~/projects.md

Projects

Things I’ve built. Roughly ordered by how interesting I find them.


dotfiles

Nix. My entire system configuration, declaratively managed with NixOS flakes.
Spans multiple machines, each with its own hardware profile. Full-disk encryption
via LUKS with FIDO2 token auth, secrets managed through sops-nix with age keys,
and a custom Neovim build. The kind of setup where reinstalling the OS takes ten
minutes and everything is exactly how you left it.


ROS

Rust. A hobby x86_64 kernel. #![no_std], #![no_main], custom target
spec, the works. The kernel initialises a full IDT covering every x86_64
exception (divide error through security exception) plus hardware interrupts for
the PIT timer, keyboard, and RTC, all using Rust’s extern "x86-interrupt" ABI.

Memory is managed with a fixed-size block allocator (9 size classes, 8 to 2048
bytes) that falls back to a linked-list allocator for larger requests. Two
earlier designs, bump and plain linked-list, are still in the codebase.
Heap lives at 16 TiB virtual and is mapped at boot using the bootloader’s
page table info.

The scheduler is a cooperative async executor built directly on Rust’s
Future/Poll. Tasks are stored in a BTreeMap, woken by pushing IDs into a
lock-free ArrayQueue. sleep_if_idle does enable_and_hlt atomically to
avoid the interrupt-check race.

Also has an ATA disk driver, a VGA text buffer, CMOS RTC and PIT timekeeping,
and a FAT filesystem implementation with boot sector parsing, cluster chain
traversal, and directory entry reads. Tests run in QEMU, exiting via port 0xF4
with results over serial.


fft-rs

Rust. An iterative Cooley-Tukey radix-2 FFT with a hand-rolled complex
number type. The core is a bit-reversal permutation followed by in-place
butterfly passes, no recursion, no heap allocation per call. Twiddle factors
are precomputed by incrementally multiplying a step complex number rather than
calling cos/sin in a loop, so the cache costs one trig evaluation regardless
of transform size. The Complex type uses mul_add for fused multiply-add in
the butterfly, and the butterfly loop is structured for cache locality.

While working on this I independently arrived at something I was calling “weird
half-numbers”: numbers with two parts, like coordinates, where multiplying them
together rotates you instead of just scaling. Multiply one by itself and you end
up pointing in a completely different direction. A mathematician friend informed
me I had accidentally rediscovered the complex plane.


Lithium

Rust. A programming language with Rust-inspired syntax (fn, let, : for
type annotations, -> for return types). The pipeline runs lexer to recursive
descent parser to semantic analyzer. The parser produces a typed AST covering
all the usual statement forms: variable and function declarations, if/else,
while, C-style for, break/continue/return, and blocks. The semantic analyzer
walks the AST with a visitor, maintains a scope stack, and catches undefined
symbols, uninitialized variable reads, and assignments to function names.
Writing a language front-end forces you to actually understand how scoping rules
work rather than just using them.


RSE

Rust. A search engine from scratch: async crawler, Snowball stemmer, and a
PageRank-inspired ranker, backed by Postgres. Two services sharing a common crate.

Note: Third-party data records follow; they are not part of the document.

InSc₄BN₆ in P3m1; PET-OMat-S (machine-learned potential); formation energy -1.05 eV per atom
MoW₃O₁₂ in I4mm, +1.5% biaxial (100) strain at constant perpendicular cell length; DFT (PBEsol); mean distance to the nearest neighbour 1.832 Å; shortest distance from Mo to its first shell of neighbours 1.731 Å; longest distance from Mo to its first shell of neighbours 1.927 Å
{"formula": "TaCoSi", "sg": "Pnma", "xc": "WC", "average DOS within approximately ±0.4 eV of the Fermi level [states/eV per atom]": 0.462}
DFT results

compound, space group, case, theory, result
SnNiCuAg, #31, -, MACE-MPA-0 (machine-learned potential), enthalpy of formation 0.01 eV per atom
In3P2As, #44, "(010) slab, d_slab = 18.9 Å", DFT (r2SCAN), electron affinity 4.23 eV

Ti2Mo6CN3 (C2), neutral Mo vacancy (next to 3 N), 36-atom cell, from the pure elements / PET-OMat-S (machine-learned potential) / formation energy 1.5 eV
Au<sub>2</sub>Cu<sub>2</sub>Sn<sub>3</sub>Bi (#156) / PET-MAD-S 1.6 (machine-learned potential) (remark: without LO-TO splitting) / highest zone-center phonon 203 cm⁻¹
PdAu2In (P4/mmm), Pt substituting for Au, 1 in 16 / r2SCAN / density of states within about 0.4 eV of the Fermi level 0.382 states/eV per atom
SrSn2Se3 (P-3m1), (10-10) surface, 11.1 Å film / HSE06 / theoretical smallest direct gap 1.020 eV
ZrMoSe<sub>4</sub> (#8), isolated sheet, 2-layer-thick film / LDA (remark: doubtful) / electron affinity 5.7 eV
RuRh4 (R-3m), (10-11) surface, 9.2 Å film / r2SCAN+SOC / theoretical band gap 0.0 eV
Zn3S2Te (Imm2) / HSE06 / theoretical widest gap near the Fermi level 2.092 eV / theoretical gap between filled and empty levels 2.092 eV
Li<sub>2</sub>BaMg<sub>2</sub>Si<sub>2</sub> (#166) / SevenNet-0 (machine-learned potential) / formation energy -0.3 eV per atom
Ag<sub>3</sub>AuCd<sub>2</sub>O<sub>8</sub> (#2) / MACE-MPA-0 (machine-learned potential) / transverse speed of sound in a polycrystal 2.118 km/s / elastic Debye temperature 300.0 K
Hf4Ti2SiGe3 (Amm2) / r2SCAN / formation energy -0.8 eV per atom
Pt<sub>4</sub>Cu<sub>3</sub> (#146), neutral vacancy on the platinum sublattice (site 1 of 2), 28 atoms/cell / r2SCAN / mean outward shift of the defect site's first shell of neighbours -0.044 Å / largest shift of a host atom 0.056 Å
Zn3HgSSeTe2 (Fmm2) / PBEsol / volume 26 Å³ per atom
Ti<sub>6</sub>Pb<sub>2</sub>O (#164), (10-10)-oriented surface, 20.6 Å thick layer / r2SCAN+rVV10 / work function 4.1 eV
MgScHf (#129) / BEEF-vdW (remark: doubtful: it includes the strain energy of another functional's geometry) / formation energy 0.0 eV per atom
HfZrPd<sub>2</sub>Ge<sub>2</sub> (#31) / GAM / shear modulus (Hill average) 93.23 GPa / Young's modulus (Hill average) 231.2 GPa / highest zone-centre vibration of the computed cell 273.1 cm⁻¹ / Poisson's ratio (Hill average) 0.240 / longitudinal speed of sound in a polycrystal 5.181 km/s / transverse speed of sound in a polycrystal 3.031 km/s
Sn<sub>4</sub>SbAs<sub>2</sub> (#121), (101)-oriented surface, 5.2 Å thick layer / HSE06 / density of states within about 0.2 eV of the Fermi level 0.387 states/eV per atom
SrIrO4 (C2/c), (001) surface, 5.1 Å film / MGGAC / density of states within about 0.2 eV of the Fermi level 0.786 states/eV per atom
MgCd<sub>2</sub>SSe<sub>2</sub> (#156), (11-20)-oriented surface, 9.7 Å thick layer / HSE06 (remark: doubtful: it includes the strain energy of another functional's geometry) / surface energy 0.7 J/m²
AgCd2InSe4 (I-42m), Ga substituting for In, 1 in 4 / revPBE0 / theoretical widest gap near the Fermi level 1.922 eV / theoretical gap between filled and empty levels 1.922 eV
Te2As2Se (R-3m), sheet, 3 layers / PBEsol+D3(BJ) / cleavage energy 0.8 J/m²
Ta<sub>4</sub>InC<sub>2</sub>As (#187), neutral vacancy on the arsenic sublattice, 32 atoms/cell / r2SCAN / mean outward shift of the defect site's first shell of neighbours -0.015 Å / largest shift of a host atom 0.065 Å
hexagonal lithium peroxide, substitutional lead impurity at the lithium site (site 1 of 2), substituted fraction x = 1/36 / HSE06 / theoretical widest gap near the Fermi level 2.553 eV / net spin moment of the cell 1 μB / largest spin moment on one atom 0.085 μB; vs measured: undoped LiO (P63/mmc): optical gap 3.0 eV (powder, 295 K, UV/Vis diffuse reflectance)
HfV<sub>2</sub>B<sub>6</sub> (#162), substitutional aluminum impurity at the boron site, substituted fraction x = 1/18 / MACE-MPA-0 (machine-learned potential) / substitution energy 3.7 eV
Pt<sub>2</sub>Ni<sub>3</sub> (#6) / MS1 (remark: doubtful: it includes the strain energy of another functional's geometry) / formation energy -0.2 eV per atom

Calculated properties

Formula  Symmetry  Case  Theory  Remark  Result
Hf2TaSSe5  -  Nb substituting for Ta in a sheet, 1 in 5  BEEF-vdW  doubtful: the cells may differ in a second way, such as a distortion that only some of them made, so their differences needn't come from the stated change  DOS near E_F (about ±0.4 eV) 0.318 states/eV per atom
ZnSeF  C2, no. 5  (100) facet, 13.6 Å film  HSE  -  calculated minimum direct energy gap 2.337 eV
Ta2NbN3  Amm2  neutral Nb vacancy, 30-atom cell  GGA-PBEsol  -  DOS near E_F (about ±0.4 eV) 0.210 states/eV per atom
W5Mo7  C2/m, no. 12  -  r2SCAN+rVV10  doubtful  DOS near E_F (about ±0.4 eV) 0.500 states/eV per atom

## the reaction Ir(C2H4)2(acac)(g) + 0.05072 (CH3)3CNH2(g) → Ir(s) + 19/23 Hacac(g) + 0.2246 CH3CCH(g) + 2 C2H4(g) + 0.05072 HCN(g) + 8/23 CO(g), Hacac: acetylacetone (enol), acac: acetylacetonate
CCSD(T) with measured sublimation enthalpies results
enthalpy of reaction at 298 K: 0.60 eV

## cluster of 5 Au atoms on the clean W termination of WC(0001), unreacted with the surface
DFT-PBEsol results
remark: the same calculation in r2SCAN+rVV10 missed its lab check; a larger cell may hold a lower, longer shape
energy of the heaped or upright form less the flat-lying form: 0.75 eV

## F on O's site in amorphous Ga-Zn oxide (Ga:Zn = 1:5), at an O site originally bonded to Ga at 1.82 Å, Zn at 1.94 Å, Zn at 2.07 Å, Zn at 2.11 Å, Fermi level at the conduction band minimum, against ½F2 and ½O2
HSE06 (relaxed in HSE06) results
remark: a learned potential made the glass; not checked against measurements; one site in one model; the ion has left its site, so it's more like an interstitial near a neutral vacancy
ΔEf (charge -1): 0.52 eV

## amorphous Si3N4 with 4.3 NH2 and 4.3 NH per nm², surface N atom (bonded to 3 Si; 3.7 Å below the adsorbate-free surface's top heavy atom) beside reacted CF3COOH (split into C2F3O2 (on Si) and H (on N)), coverage 0.86 per nm²
r²SCAN ΔSCF on r²SCAN+rVV10 geometries results
remark: its lab check passed, but had no case like this; one small patch, and a learned potential made the glass; the surface is metastable, as it has a lower form; other products may be lower
binding energy Eb of the nitrogen 1s level with respect to the vacuum level of the surface without adsorbates (calibrated to one measured line): 401.20 eV
N 1s chemical shift referenced to the substrate's own N 1s line: 0.18 eV
initial-state component of the N 1s binding energy shift with respect to the substrate line: 0.37 eV
final-state relaxation term in BE(N 1s) − BE(substrate N 1s): -0.19 eV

DFT results

formula & case & method & remark & reaction energy E_rxn, non-interacting separate adsorbates [eV] \\
\hline
reaction Ru(cymene)(chd)* → Ru(cyclo[C(C(CH3)2)CHCHC(CH3)CHCH])(chd)* + H* on Ru(10-11) & chd: 1,3-cyclohexadiene, cymene: p-cymene & rev-vdW-DF2 & this method puts whole depositions too far uphill & -3.09 \\
SiHF* → SiH* + F* on Mo(321) & - & rev-vdW-DF2 & not checked against measurements & -0.52 \\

The crawler runs three concurrent Tokio pipelines behind a control loop: one
channel feeds URLs to scrapers, scrapers emit Website items into a second
channel for processors, and a third channel carries discovered URLs back to the
control loop. A Barrier synchronises shutdown. Each domain’s robots.txt is
fetched once and cached in a RwLock<HashMap>. The processor strips <script>
and <style> nodes from the DOM, collects body text, lowercases and de-punctuates
it, then stems every word with a Snowball stemmer selected by the page’s
<html lang="..."> attribute (15 languages). Stemmed word frequencies, forward
links with counts, and page metadata are written to Postgres via Diesel.

The search server stems the query the same way as indexing, looks up pages
with matching keyword stems, then scores them in two passes: a TF-style relevance
score (sum of keyword_freq * query_term_freq) and a PageRank pass that
accumulates weighted backlink scores. Results are sorted by the combined rank.